QUESTION OF THE MONTH: Parody and Satire
Hi, I am doing a fiction satire/parody/mockumentary directed against the Churches in general. I have a couple of questions/issues that might fit under "employing copyrighted material as the object of social, political, or cultural critique":
- Can I use photos of "Church signs"(the ones that they use to advertise sermons) that I have photographed from the street?
- Can I parody popular pastor names? Can I have a character named Billy Braham instead of say, Billy Graham?
- Can I use photos of Church buildings taken from the sidewalk?
- Can I use (just enough to prove a point) something like a "Far Side" Cartoon or a "Michaelangelo painting" if it mirrors a sentiment expressed in my film?

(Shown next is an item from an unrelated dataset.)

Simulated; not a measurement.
{"material": "amorphous Y₂O₃ on Si", "family": "amorphous insulators on silicon, germanium and other cubic channels", "design": {"channel": "Si", "host": "Y", "guest": null, "share": 0.3, "nitrogen": 0}, "what": "one periodic stack of amorphous Y₂O₃ and Si(001), with two interfaces", "formula": "Y44O82Si88", "method": "A stack is periodic, with two abrupt interfaces on Si(001), and has no native oxide, interlayer, hydrogen or fixed charge. The insulator has just enough extra anions to take the electrons of the faces' cut bonds. The insulator was melted and quenched between the faces by the learned potential PET-MAD, with every mass set to 25 u, under restraints that keep the channel whole, its back bonds free of anions, the anions apart and the film unpolarised. Then r²SCAN relaxed it for up to about eight steps at one k-point, with the channel's inner planes held, and lined up the two sides by the potentials at their atoms. The insulator's edges are medians over 6 cells of the glass alone, which PET-MAD quenched and r²SCAN relaxed. They are from PBE0 with 1/ε∞ of exact exchange, in one snapshot of PET-MAD's zero-point and 300 K vibrations. The channel's edges are HSE06's at r²SCAN's lattice, with the valence edge raised as spin–orbit coupling raises r²SCAN's. The code is our DFT code, but for the channel's lattice and spin–orbit shift and the glass's ε∞, which are VASP's.", "check_against_measurements": {"summary": "This method failed its check, against internal photoemission from one group on 12 channels and photoemission from seven groups on silicon. Between channels, a change in the insulator's conduction edge over the channel's valence edge was 0.68 eV off (root mean square), where 0.5 was allowed and predicting no change gives 0.70. A change of insulator was 0.69 eV off for electrons, against 0.64, and 0.87 for holes, against 0.92. Without silica, both were about twice as far off as predicting no change. Against internal photoemission, the conduction edges of insulators other than silica lay 0.5 eV too low on silicon, on average, and 0.5 eV too high on germanium. Barriers for holes were 0.7 eV too high on average, and Al₂O₃'s and HfO₂'s on silicon 0.9 to 2.3 eV too high. Nine of the alloy channels weren't compared, SiGe among them. The channel's gap, which the barrier for electrons subtracts, is unchecked, as are the density, the permittivity and the bonds.", "properties": {}}, "caveats": ["The potential feels no long-range field, and it sets where the ions near the interface end up, and so the interface's dipole. Melting eight pairs again in r²SCAN moved their mean barriers by up to 0.7 eV, and the standard errors leave that out.", "A stack has a gap if r²SCAN gives it over 0.3 eV at its one k-point. The others are averaged in, and the mean is unsound if they are the majority.", "By our own rule, a cell is partly crystallised if its cations' strongest Bragg peak is over half a perfect crystal's. Glassy ones have 0.15 to 0.4 of it, and some lie between.", "The hybrid's gaps of these glasses can miss those of real films by about 2 eV either way. Silica's is 9.9 eV against a measured 8.9 (Afanas'ev and Stesmans, 2000)."], "against_photoemission": "In this design's mean, the insulator's conduction edge over the channel's valence edge is 0.16 eV below the median of 2 series of measurements (whose values span 0.4 eV), and the barrier for holes is 0.18 eV below the median of 2 series of measurements (whose values span 0.8 eV).", "this_stack": {"electron_barrier_ev": 1.692, "hole_barrier_ev": 2.655, "r2scan_gap_at_one_k_point_ev": 1.19}, "mean_of_all_stacks": {"electron_barrier_ev": 1.638, "hole_barrier_ev": 2.708, "percent_with_a_gap": 100.0}, "partly_crystallised": false, "strongest_bragg_peak_of_the_cations": 0.349, "mean_atom_of_the_channel_faces": {"bonds_to_insulator_anions": 2.0, "bonds_to_insulator_cations": 0.0, "bonds_along_the_face": 0.0, "share_with_under_four_bonds": 0.0}, "largest_force_left_ev_angstrom": 0.065, "quench_ps": 13.8, "structure_from_learned_potential": {"lattice_angstrom": [[10.88, 0.0, 0.0], [0.0, 10.88, 0.0], [0.0, 0.0, 31.587]], "sites_fractional": [["Si", 0.9692, 0.9849, 0.4292], ["Si", 0.2746, 0.2726, 0.4313], ["Si", 0.0199, 0.5104, 0.4226], ["Si", 0.2134, 0.7207, 0.4353], ["Si", 0.5029, 0.0114, 0.4275], ["Si", 0.7277, 0.2037, 0.4303], ["Si", 0.4862, 0.4767, 0.4364], ["Si", 0.7639, 0.7779, 0.4314], ["Si", 0.1343, 0.3716, 0.3844], ["Si", 0.3734, 0.1302, 0.3858], ["Si", 0.119, 0.8708, 0.3899], ["Si", 0.3746, 0.6232, 0.3936], ["Si", 0.6262, 0.3688, 0.3921], ["Si", 0.8703, 0.1195, 0.3832], ["Si", 0.6186, 0.8718, 0.3868], ["Si", 0.8738, 0.6322, 0.3878], ["Si", 0.0002, 0.2492, 0.3439], ["Si", 0.2467, 0.998, 0.3458], ["Si", 0.9992, 0.7512, 0.3438], ["Si", 0.2558, 0.504, 0.3445], ["Si", 0.503, 0.2524, 0.3444], ["Si", 0.7442, 0.9943, 0.3426], ["Si", 0.4944, 0.7446, 0.346], ["Si", 0.7488, 0.4982, 0.3469], ["Si", 0.125, 0.125, 0.3014], ["Si", 0.375, 0.375, 0.3014], ["Si", 0.125, 0.625, 0.3014], ["Si", 0.375, 0.875, 0.3014], ["Si", 0.625, 0.125, 0.3014], ["Si", 0.875, 0.375, 0.3014], ["Si", 0.625, 0.625, 0.3014], ["Si", 0.875, 0.875, 0.3014], ["Si", 0.0, 0.0, 0.2583], ["Si", 0.25, 0.25, 0.2583], ["Si", 0.0, 0.5, 0.2583], ["Si", 0.25, 0.75, 0.2583], ["Si", 0.5, 0.0, 0.2583], ["Si", 0.75, 0.25, 0.2583], ["Si", 0.5, 0.5, 0.2583], ["Si", 0.75, 0.75, 0.2583], ["Si", 0.125, 0.375, 0.2153], ["Si", 0.375, 0.125, 0.2153], ["Si", 0.125, 0.875, 0.2153], ["Si", 0.375, 0.625, 0.2153], ["Si", 0.625, 0.375, 0.2153], ["Si", 0.875, 0.125, 0.2153], ["Si", 0.625, 0.875, 0.2153], ["Si", 0.875, 0.625, 0.2153], ["Si", 0.0, 0.25, 0.1722], ["Si", 0.25, 0.0, 0.1722], ["Si", 0.0, 0.75, 0.1722], ["Si", 0.25, 0.5, 0.1722], ["Si", 0.5, 0.25, 0.1722], ["Si", 0.75, 0.0, 0.1722], ["Si", 0.5, 0.75, 0.1722], ["Si", 0.75, 0.5, 0.1722], ["Si", 0.125, 0.125, 0.1292], ["Si", 0.375, 0.375, 0.1292], ["Si", 0.125, 0.625, 0.1292], ["Si", 0.375, 0.875, 0.1292], ["Si", 0.625, 0.125, 0.1292], ["Si", 0.875, 0.375, 0.1292], ["Si", 0.625, 0.625, 0.1292], ["Si", 0.875, 0.875, 0.1292], ["Si", 0.0008, 1.0, 0.0832], ["Si", 0.2472, 0.2521, 0.0845], ["Si", 0.0027, 0.5031, 0.0841], ["Si", 0.2456, 0.7522, 0.0848], ["Si", 0.5015, 0.0032, 0.0854], ["Si", 0.7518, 0.2432, 0.087], ["Si", 0.5014, 0.5031, 0.0886], ["Si", 0.7468, 0.7531, 0.0849], ["Si", 0.1322, 0.3834, 0.0382], ["Si", 0.3709, 0.1226, 0.0423], ["Si", 0.1243, 0.8741, 0.0374], ["Si", 0.385, 0.6325, 0.0454], ["Si", 0.6251, 0.3737, 0.0486], ["Si", 0.8681, 0.1214, 0.0395], ["Si", 0.6307, 0.887, 0.0404], ["Si", 0.8732, 0.6292, 0.042], ["Si", 0.974, 0.2723, 0.002], ["Si", 0.2718, 0.9817, 0.9944], ["Si", 0.9811, 0.7616, 0.9945], ["Si", 0.2986, 0.4915, 0.999], ["Si", 0.4901, 0.2663, 0.0058], ["Si", 0.7724, 0.9752, 0.9886], ["Si", 0.4844, 0.7803, 0.0018], ["Si", 0.7636, 0.475, 0.0051], ["O", 0.2281, 0.7832, 0.482], ["O", 0.7586, 0.4632, 0.7074], ["O", 0.4999, 0.956, 0.877], ["O", 0.9208, 0.6936, 0.6961], ["O", 0.0451, 0.2037, 0.6079], ["Y", 0.5859, 0.0441, 0.7134], ["Y", 0.2423, 0.0035, 0.7533], ["Y", 0.4609, 0.5342, 0.827], ["O", 0.156, 0.2691, 0.7955], ["O", 0.6183, 0.1012, 0.4448], ["O", 0.3874, 0.3689, 0.985], ["O", 0.2462, 0.5394, 0.8384], ["Y", 0.906, 0.1416, 0.8979], ["Y", 0.7295, 0.3573, 0.8348], ["O", 0.0922, 0.1931, 0.8794], ["O", 0.7961, 0.2039, 0.4759], ["O", 0.0677, 0.7898, 0.5791], ["Y", 0.9203, 0.5284, 0.7445], ["O", 0.5768, 0.2525, 0.6951], ["O", 0.0431, 0.0302, 0.7366], ["O", 0.9858, 0.2865, 0.7094], ["O", 0.5929, 0.1956, 0.8442], ["Y", 0.7993, 0.5329, 0.4959], ["O", 0.8797, 0.869, 0.9812], ["O", 0.1162, 0.435, 0.9148], ["O", 0.3664, 0.6484, 0.5585], ["O", 0.7628, 0.8129, 0.6348], ["O", 0.2611, 0.101, 0.6317], ["O", 0.7103, 0.8495, 0.8331], ["O", 0.6463, 0.509, 0.7908], ["Y", 0.0353, 0.9901, 0.5862], ["Y", 0.1288, 0.6723, 0.8022], ["Y", 0.6838, 0.0444, 0.8064], ["O", 0.2759, 0.0242, 0.8209], ["Y", 0.2354, 0.3749, 0.7434], ["O", 0.2613, 0.1878, 0.7121], ["O", 0.3709, 0.3362, 0.6014], ["Y", 0.68, 0.7196, 0.7744], ["Y", 0.6255, 0.8141, 0.9013], ["O", 0.3698, 0.4366, 0.6903], ["Y", 0.8401, 0.7463, 0.5675], ["O", 0.9789, 0.9559, 0.88], ["Y", 0.9697, 0.4168, 0.5914], ["O", 0.2489, 0.8034, 0.7701], ["Y", 0.8757, 0.8968, 0.6966], ["O", 0.9015, 0.6028, 0.6144], ["Y", 0.685, 0.992, 0.6109], ["O", 0.759, 0.1563, 0.7514], ["O", 0.4926, 0.063, 0.7758], ["Y", 0.9559, 0.1919, 0.7739], ["Y", 0.3675, 0.5387, 0.6209], ["O", 0.6246, 0.8719, 0.55], ["Y", 0.2013, 0.2626, 0.9325], ["O", 0.5731, 0.5096, 0.6245], ["Y", 0.3925, 0.1995, 0.8178], ["Y", 0.1545, 0.6455, 0.5409], ["O", 0.6948, 0.5963, 0.5516], ["Y", 0.8963, 0.781, 0.8549], ["O", 0.4137, 0.3779, 0.7798], ["O", 0.5655, 0.4361, 0.8752], ["O", 0.724, 0.0097, 0.9403], ["O", 0.214, 0.2074, 0.4723], ["Y", 0.0911, 0.1377, 0.6749], ["O", 0.1214, 0.6026, 0.446], ["O", 0.0264, 0.0511, 0.4707], ["O", 0.0473, 0.9315, 0.6532], ["Y", 0.1714, 0.9991, 0.8806], ["Y", 0.558, 0.4426, 0.7271], ["O", 0.1233, 0.5427, 0.7497], ["Y", 0.2299, 0.9971, 0.4836], ["O", 0.553, 0.5263, 0.4783], ["O", 0.7081, 0.5126, 0.9595], ["O", 0.7077, 0.8976, 0.7406], ["O", 0.575, 0.6494, 0.711], ["O", 0.8812, 0.3877, 0.9878], ["Y", 0.7045, 0.0387, 0.5156], ["O", 0.7995, 0.357, 0.6252], ["O", 0.8402, 0.1504, 0.8332], ["Y", 0.0664, 0.3864, 0.8466], ["O", 0.3773, 0.3741, 0.4466], ["Y", 0.8976, 0.5314, 0.9214], ["O", 0.7109, 0.7232, 0.4748], ["O", 0.3771, 0.8756, 0.984], ["O", 0.232, 0.0431, 0.9495], ["O", 0.3849, 0.9232, 0.707], ["O", 0.197, 0.0409, 0.5465], ["Y", 0.4012, 0.2382, 0.6606], ["Y", 0.5239, 0.538, 0.9305], ["Y", 0.9881, 0.2659, 0.4943], ["O", 0.8386, 0.3754, 0.5379], ["O", 0.4301, 0.9662, 0.469], ["O", 0.3532, 0.2089, 0.8882], ["O", 0.2101, 0.7992, 0.8637], ["Y", 0.3851, 0.7273, 0.7223], ["O", 0.033, 0.6851, 0.9539], ["Y", 0.7307, 0.6084, 0.6558], ["O", 0.7812, 0.0624, 0.6671], ["Y", 0.2231, 0.2306, 0.5724], ["O", 0.8691, 0.362, 0.8852], ["O", 0.3165, 0.5617, 0.9534], ["Y", 0.5294, 0.1342, 0.9061], ["Y", 0.1891, 0.6267, 0.9032], ["O", 0.5131, 0.0304, 0.6447], ["O", 0.9048, 0.6932, 0.7891], ["O", 0.4762, 0.6823, 0.8791], ["Y", 0.541, 0.6972, 0.5261], ["O", 0.0148, 0.2031, 0.9591], ["O", 0.9438, 0.4262, 0.4562], ["Y", 0.0686, 0.6984, 0.6435], ["O", 0.8582, 0.8916, 0.4455], ["O", 0.5545, 0.7249, 0.961], ["Y", 0.7878, 0.2647, 0.6868], ["O", 0.6523, 0.1568, 0.5647], ["Y", 0.3888, 0.8425, 0.8328], ["Y", 0.3457, 0.9246, 0.64], ["O", 0.2929, 0.7225, 0.6576], ["O", 0.014, 0.6097, 0.8643], ["O", 0.8548, 0.9692, 0.5585], ["O", 0.9512, 0.6284, 0.5233], ["O", 0.4781, 0.7132, 0.7889], ["O", 0.7829, 0.687, 0.8992], ["O", 0.9125, 0.3874, 0.797], ["Y", 0.6636, 0.369, 0.5794], ["O", 0.5654, 0.2174, 0.9662], ["O", 0.1012, 0.3574,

- There are various organizations called "Nevada Alliance of Churches", "Texas Alliance of Churches", and "Maryland Alliance of Churches" etc. If I make up a state called Barbezon and make up an organization called "Barbezon Alliance of Churches"(to use in my satire), will I get in trouble?
Thank You for your help,
Parody and satire definitely come under the Fair Use guidelines. There probably are no copyrights in the simple messages on church signs. Moreover, you can freely use any images of buildings you’ve taken of a public place. You can parody names, signs, etc., as long as you aren’t slandering someone or being libelous. From what you’ve described, it isn’t clear whether the filmmakers who created the Statement would deem your use of a Far Side cartoon as fair. Please see the Statement of Best Practices in Fair Use to be clear. Generally speaking, using image or text simply to reinforce your own position may not qualify.